The Unstuck Group’s team has served 150+ churches in the last year, and most of our consultants are actually still on staff full-time in local churches. They have a pretty unique opportunity to gain perspective on what’s going on at a broad level across North America (and beyond).
So, we recently polled the Unstuck team on Slack (a great team communication and collaboration tool, if you’re not already using it, especially for multisite churches). We asked them about trends they’ve noticed over the last year as they have facilitated Ministry Health Assessments, Strategic Planning and Staffing & Structure Reviews with churches of all different sizes and denominations.
What major trends related to church leadership are you observing in the churches you’ve served over the last year?
Here are some of their insights, which ended up falling into a few categories:
Tony Morgan: Generally, I think more churches are talking about leadership development. That’s positive. I’m just not convinced many churches have figured it out.
Paul Alexander: Trying to find an off-the-shelf program for leadership development instead of realizing and embracing the fact that the church itself is a leadership development program.
STAFFING AND STRUCTURE
Tony Morgan: Letting someone stay on the team who either isn’t a culture fit or doesn’t have the capacity for the specific role.
Sarah Bouma: I was going to respond exactly as Tony did, but adding “or people whose roles have outgrown their leadership capacity and/or passion.” The best specific example I can share is a children’s pastor at a church of just under 1,000 who expressed that his ideal role was just to sit with a small group of children and disciple them.
Tammy Kelley: Lack of clarity on the role of an executive pastor.
Amy Anderson: Senior pastors are often lacking a Driver (a teammate with a faster-paced/task-oriented wiring) on their executive team. Instead, they are more often surrounded by (albeit great) teammates who are more people-focused and work at a slower pace. Without the complementary Driver personality in the mix, I see teams struggling to make decisions, take action, and I ultimately see senior pastors who are overextended and tired because they are having to shoulder most of the “action” energy.
MULTISITE / MULTI-VENUE
Paul Alexander: The upside to the multisite trend (done well or not) is the commitment/heart to reach more people for Jesus! That’s a good thing! Unfortunately, I’m also seeing a lot of churches choose to do multi-venue/multi-style services to keep more people happy (insiders) rather than as a strategy to reach new people.
Chris Surratt: Unwillingness to make hard decisions. Some of it is due to poor governance models, but some of it is due to lead pastors not leading.
Mark Morgan: Fear of conflict and having the hard conversations.
Dale Sellers: The most positive, and encouraging, trend I’ve seen lately is the willingness of lead pastors and trustees/boards to reach out for help. It’s one thing to realize you need help but quite another to actually be proactive in seeking out help.
Ron Baum: There is a lot of talk today about millennials across the spectrum. In my opinion, not all millennials are created equal. I am seeing a trend of millennials who are looking for mentoring from Gen X and Boomer generations. Those that are experiencing the opportunity to be equipped and empowered are experiencing success on many levels in church ministry.

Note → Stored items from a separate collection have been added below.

{"formula": "AlBP2", "sg": "No. 160", "xc": "r²SCAN", "theoretical smallest direct gap [eV]": 1.782}
{"formula": "GeS2", "sg": "No. 122", "case": "same cell size and shape as GeSe2", "xc": "PBE", "hole mass (harmonic mean over directions) [m_e]": 2.024}
{"formula": "AlZr3", "sg": "No. 221", "xc": "PBEsol", "volume [Å³ per atom]": 20.3, "experiment": "volume 21.18 Å³/atom (diffraction)"}
{"formula": "ordered Ba0.75Sr0.25S", "sg": "No. 221", "xc": "PBEsol", "shear modulus (Hill average) [GPa]": 27.55, "Young's modulus (Hill average) [GPa]": 69.36, "highest zone-centre vibration of the computed cell [cm⁻¹]": 191.1, "energy of mixing from BaS and SrS in the Fm-3m structure [meV/atom]": 24.29, "Poisson's ratio (Hill average)": 0.259, "longitudinal speed of sound in a polycrystal [km/s]": 4.468}
{"formula": "fcc Cu", "case": "-2.4% biaxial strain in (001), no Poisson relaxation", "xc": "PBEsol", "density of states within about 0.2 eV of the Fermi level [states/eV per atom]": 0.290, "mean Fermi velocity [10⁵ m/s]": 11.00, "Drude plasma energy (mean over directions) [eV]": 9.307, "Drude plasma energy (in the basal plane) [eV]": 9.300, "Drude plasma energy (along c) [eV]": 9.319, "resistivity times mean free path, ρλ (mean over directions) [10⁻¹⁶ Ω m²]": 6.293, "experiment": "unstrained Cu (Fm-3m): plasma energy 8.4 eV (300 K, infrared Drude fit), plasma energy 9.3 eV (bulk), plasma energy 8.9 eV"}
{"formula": "AsMgNa", "sg": "No. 129", "xc": "GW (G0W0@PBE)", "theoretical smallest direct gap [eV]": 1.884}
{"formula": "ordered Cd0.5Zn0.5S", "sg": "No. 115", "case": "-1.2% equibiaxial strain in (001)", "xc": "RPBE", "remark": "without LO-TO splitting", "top optical phonon [cm⁻¹]": 287}
{"formula": "rhombohedral AlLaO3", "xc": "HSE06@PBE", "theoretical smallest direct gap [eV]": 5.991, "experiment": "band gap 5.6 eV (perovskite)"}
{"formula": "Al3Cu", "sg": "No. 139", "xc": "PBEsol", "density [g/cm³]": 4.064, "mean distance to the nearest neighbour [Å]": 2.749, "lattice constant a [Å]": 3.888, "lattice constant c [Å]": 7.810, "mean distance from the Cu site to its 12 nearest neighbours [Å]": 2.753}
{"formula": "rocksalt BrNa", "sg": "No. 225", "xc": "r²SCANh", "theoretical band gap [eV]": 5.65, "experiment": "band gap 7.5 eV (NaCl structure)"}
{"formula": "PtTe", "sg": "No. 187", "xc": "PET-OMat-S (machine-learned potential)", "volume [Å³ per atom]": 22.7, "experiment": "PtTe (P63/mmc): volume 19.93 Å³/atom (diffraction)"}
{"formula": "ordered AlP0.25As0.75", "sg": "No. 160", "xc": "r²SCAN", "mean electron mass [electron masses]": 0.32}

Michael Moore: I’ve seen a trend in congregations committing to allocate resources and attention to young people and young families. That’s positive.

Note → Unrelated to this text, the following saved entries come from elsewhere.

{"formula": "zinc-blende GeC", "sg": "F-43m", "case": "(001) biaxial strain, ε∥ = +3%, ε⊥ = 0", "xc": "GFN1-xTB (tight binding)", "hole mass (harmonic mean over directions) [m_e]": 0.438, "energy relative to the unstrained cell [meV/atom]": 24.32, "mean in-plane stress, positive in tension [GPa]": 9.805}
{"formula": "Sr2PbTiO6", "sg": "P4/mmm", "xc": "DFT (PBEsol)", "remark": "doubtful", "hole mass (harmonic mean over directions) [m_e]": 0.528}
{"formula": "ordered CdSe0.25Te0.75", "sg": "P3m1", "case": "(0001) in-plane biaxial strain of +1%", "xc": "PW91", "hole mass (harmonic mean over directions) [m_e]": 0.137}
{"formula": "InSb3S6", "sg": "R3m", "xc": "PBE+D3(BJ)", "hole mass (harmonic mean over directions) [m_e]": 0.712}
{"formula": "Al4B3P7", "sg": "Cm", "xc": "PBE+D3", "hole mass (harmonic mean over directions) [m_e]": 0.353}
{"formula": "ordered GeSe0.5Te0.5", "sg": "Cm", "case": "(010) in-plane biaxial strain of +1%", "xc": "DFT (r2SCAN)", "hole mass (harmonic mean over directions) [m_e]": 0.242, "energy relative to the unstrained cell [meV/atom]": 0.879, "mean in-plane stress, positive in tension [GPa]": 0.659}
{"formula": "ScLuAl2O6", "sg": "P21/c", "xc": "DFT (r2SCAN)", "hole mass (harmonic mean over directions) [m_e]": 1.285}
{"formula": "MgCdZnO3", "sg": "P3m1", "case": "-0.75% uniaxial deformation along [1-100]", "xc": "GLLB-SC", "remark": "doubtful", "hole mass (harmonic mean over directions) [m_e]": 1.366}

Dave D’Angelo: More imitation than innovation.
Dale Sellers: I think the major trend that I’ve seen is most pastors’ inability to develop a good strategy and then implement it. Most of the folks I’ve worked with are chasing fads (or things they see at conferences) instead of developing a specific strategy for their specific church and community.
Gabe Kolstad: I keep running into huge volunteer turnover, and it seems like the common denominator is lack of timelines for volunteer positions. In other words, people think they have to serve forever so they burn out and quit, or they shy away in the first place because the terms are undefined.
Paul Alexander: Scheduling people to fill volunteer roles instead of using volunteer opportunities to develop and disciple people.
Clearly some of these are positive trends and some are not so positive. Are you seeing any of these in your church? If so, know you’re not alone, but also let this serve as a wake-up call. While the negative trends are common, as we’re helping churches get unstuck we’re often helping them break out of these tendencies. Be encouraged; it can be done!